Native American Business Incubators Program Act
CHERYL ANDREWS-MALTAIS, SENIOR POLICY ADVISOR
ASSISTANT SECRETARY – INDIAN AFFAIRS
UNITED STATES DEPARTMENT OF THE INTERIOR
SENATE COMMITTEE ON INDIAN AFFAIRS
UNITED STATES SENATE
SEPTEMBER 7, 2016
Chairman Barrasso, Vice-Chairman Tester, and members of the Committee, my name is Cheryl Andrews-Maltais. I am the Senior Policy Advisor to the Assistant Secretary – Indian Affairs at the Department of the Interior (Department). Thank you for the opportunity to provide testimony before this Committee on S.3261, the Native American Business Incubators Act, a bill to establish a business incubators program within the Department of the Interior to promote economic development in Indian reservation communities. The Department supports S. 3261.
S. 3261 would establish a program in the Office of Indian Energy and Economic Development under which the Secretary would provide financial assistance in the form of competitive grants to eligible applicants for the establishment and operation of business incubators that serve reservation communities by providing business incubation and other business services to Native businesses and Native entrepreneurs. Eligible applicants would include Indian tribes, a tribal college or university, an institution of higher education, and a private, non-profit organization or a tribal non-profit organization that could provide services to Native businesses and Native entrepreneurs. The bill allows for joint projects and sets forth application and selection processes and requirements. Section 5 provides for the Secretary to promulgate regulations to implement the program. Section 6 would facilitate the establishment of relationships between eligible applicants and educational institutions serving Native American communities. The Secretary would also coordinate with the Secretaries of Agriculture, Commerce Treasury and the Administrator of the Small Business Administration.
The Department strongly supports this bill’s purpose, which is to impart critical business knowledge and provide technical assistance to entrepreneurs and start-up enterprises in American Indian and Alaska Native (AI/AN) communities. Should S. 3261 be enacted, the Department would evaluate the incubator grant proposals, disburse grant funding, and provide the on-site audits and monitoring of incubators described in the bill.
We note that section 4 of S. 3261 contains very detailed and prescriptive requirements related to establishment of the program, the application and selection process, and the evaluation process. We would like to work with the Committee to simplify these requirements to ensure that the program can be flexibly implemented. The Department is committed to working with the Committee to improve S. 3261.

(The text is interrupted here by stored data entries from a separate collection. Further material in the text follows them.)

{"formula": "RaSnF₆", "sg": "Im3̄m", "case": "(211) surface plane", "xc": "ML-r2SCAN+rVV10", "ionisation energy [eV]": 9.12}
{"formula": "EuI₃", "sg": "C2/m", "xc": "ML-r2SCAN+rVV10", "estimated bandgap energy [eV]": 0.00}
{"formula": "Ru(0001) coating on Zr-terminated ZrB₂(0001) (aluminium diboride structure)", "xc": "ML-r2SCAN+rVV10", "remark": "this method failed a lab check", "ideal work of separation [J/m²]": 5.42}
{"formula": "MgGeO₃(110) [C2/c] contacted by Ag(111) [Fm3̄m]", "xc": "ML-r2SCAN+rVV10 with HSE06 band edges", "remark": "this method failed a lab check", "Schottky barrier height for electrons [eV]": 0.63}
{"formula": "LaMgCuP₂", "sg": "P3m1", "case": "for T = 300 K", "xc": "ML-DFT-r2SCAN", "lattice thermal conductivity κl in the absence of isotopic disorder [W/mK]": 2.81}
{"formula": "N(SeO3)F", "sg": "P21/c", "xc": "ML-DFT-r2SCAN", "hole eff. mass [m_e]": 5.6}
{"formula": "amorphous Ni81B16Si3", "xc": "ML-DFT-r2SCAN", "remark": "a learned potential made the glass", "mass density (ρ) [g/cm³]": 8.44}
{"formula": "GeO₂", "sg": "Pnma", "case": "O vacancy (V_{O}) diffusion, ion charge: -2, path: the easiest", "xc": "ML-HSE06 on a learned potential's paths", "migration energy [eV]": 1.03}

Currently, Indian Affairs’ Office of Energy and Economic Development prepares and publishes online technical assistance primers for use by Native entrepreneurs on topics such as “Choosing a Tribal Business Structure,” “Making an Effective Business Presentation,” “Financing a Tribal or Native Owned Business,” and “Procurement Opportunities for Native Americans,” among others. S. 3261 strengthens this work by facilitating on the ground technical assistance to Native entrepreneurs.

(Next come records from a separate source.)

Ca2Ti13O22 in C2, #5 was studied in ML-r²SCAN+U shifted to the HSE06 gap, where its n_∞ equals 2.53.

Y4Cu3Ag6Cl3O24 in P-1, #2 was studied in ML-r²SCAN shifted to the HSE06 gap, where its n_∞ equals 2.55.

Within ML-r²SCAN+rVV10 shifted to the HSE06 gap, Cs2FeSe2 in Ibam, #72 is found to have a n_∞ of 2.10.

Within ML-r²SCAN+rVV10 shifted to the HSE06 gap, Ca3MgI2Cl6 in C2/m is found to have a n_∞ of 1.76.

## 57SiO<sub>2</sub>·26TiO<sub>2</sub>·17SrO glass
ML-r2SCAN+rVV10 results
remark: a learned potential made the glass
dens.: 3.1 g/cm^3

## MgSrOTe(001) surface in P2<sub>1</sub>/c
an ML model of the study of adsorption in HSE06+D4 (starting from r2SCAN+rVV10's structures) results
H adsorption energy (HSE06+D4): 1.0 eV

## CsSiC<sub>3</sub>(0001) surface in P-3m1
ML-r2SCAN results
γ<sub>surf</sub>: 0.1 J/m²

## RhY<sub>3</sub> in Pnma, neutral Vac<sub>Rh</sub> defect, under rhodium-rich conditions
ML-r2SCAN results
formation energy: 2.6 eV

## Mn<sub>2</sub>ThCaSr<sub>2</sub>O<sub>9</sub> in P-1, Sr<sub>i</sub> defect, growth conditions giving the lowest defect formation energy
ML-r2SCAN with HSE06 band edges results
remark: further charges may be stable
midgap formation energy: 4.7 eV

## SrNi3Si2 in P6/mmm, (20-21) surface
ML-r2SCAN results
E<sub>vac</sub> − E<sub>F</sub>: 3.3 eV

## Ga<sub>5</sub>La in P6/mmm, La_Ga + Ga_La antisite pair, charge: 0
ML-r2SCAN results
close anti-site pair energy: 2.6 eV

## PaNiTeN6 in P42nm
ML-r2SCAN+U results
shear modulus μ: 41 GPa

## ZrBaSeS<sub>2</sub> in P4/mbm
ML-r2SCAN+rVV10 results
κ<sub>L</sub> (avg., isotopically pure, 300 K, r2SCAN-BTE): 1.9 W/m-K

## SrCa3Ag in P21/m
ML-r2SCAN results
ħω_p: 2.8 eV

## IrHo<sub>4</sub>SrO<sub>12</sub> in C2/m
ML-r2SCAN results
valence-band hole effective mass: 6 m_e

## 70.1TiO<sub>2</sub>·29.9Nb<sub>2</sub>O<sub>5</sub> glass
ML-r2SCAN+rVV10 results
remark: a learned potential made the glass
dens.: 4.2 g/cm^3

## Au7Ga2 in P-62m, Au and Ga on each other's sites, charge: 0
ML-r2SCAN results
close anti-site pair energy: 0.2 eV

## Sb(0001) on YF3(010) (β-YF3 structure)
ML-r2SCAN+rVV10 with HSE06 band edges results
Schottky barrier Φ<sub>n</sub>: 4.0 eV

## Nd<sub>3</sub>S<sub>2</sub>Br<sub>5</sub> in Pnma, H<sub>i</sub> defect
an ML model of the study of a defect (r2SCAN+rVV10, against HSE06's band edges) results
remark: further charges may be stable
defect formation enthalpy at mid-gap E<sub>F</sub> under the growth conditions most favourable to the defect: 1.6 eV

## LaRh3 on ZnS(001)
ML-r2SCAN results
areal energy density of the interface: -0.8 J/m²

There are structural barriers to economic development that are unique to Indian Country which both prevent interested entrepreneurs from coming forward and existing ones from being successful. First, Native entrepreneurs lack access to capital. Eighty-six percent of tribal lands do not have a bank and 15 percent of AI/AN live 100 miles or more from a bank. Of financial institutions on or near AI/AN communities, only 33 percent offer start-up loans, 29 percent offer small business loans, and just 26 percent offer micro business loans (1). Too many Native American communities are in poverty because of the unavailability of hands-on technical training centers for Native American business men and women to build and sustain businesses. Second, small businesses are not yet creating enough employment opportunities in Native communities (2). Right now, only 13 percent of AI/AN entrepreneurs have entrepreneur parents, compared to 75 percent in the general population (3). The incubators envisioned in S. 3261 would address the dearth of Native entrepreneurs and small businesses by providing critical know-how to aspiring entrepreneurs.

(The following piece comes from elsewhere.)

{"compound": "trigonal W₇Sn₄S₁₄Cl₈", "space_group": "P3, no. 143", "method": "ML-HSE", "electronic dielectric constant": 6.50}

Thank you for the Department the opportunity to provide testimony on S. 3261. The Department supports S. 3261. I am available to answer any questions the Committee may have.
1 Drew Tulchin and Jessica Shortall, “Small Business Incubation and Its Prospects in Indian Country,” Social Enterprise Associates, December 2008, p. 1.
2 According to the U.S. Small Business Administration, small businesses account for two-thirds of new jobs. See, Brookings Policy Brief Series #175, “The Future of Small Business Entrepreneurship: Jobs Generator for the U.S. Economy,” May 10, 2012.
3 Ibid., Tulchin and Shortall, p. 2.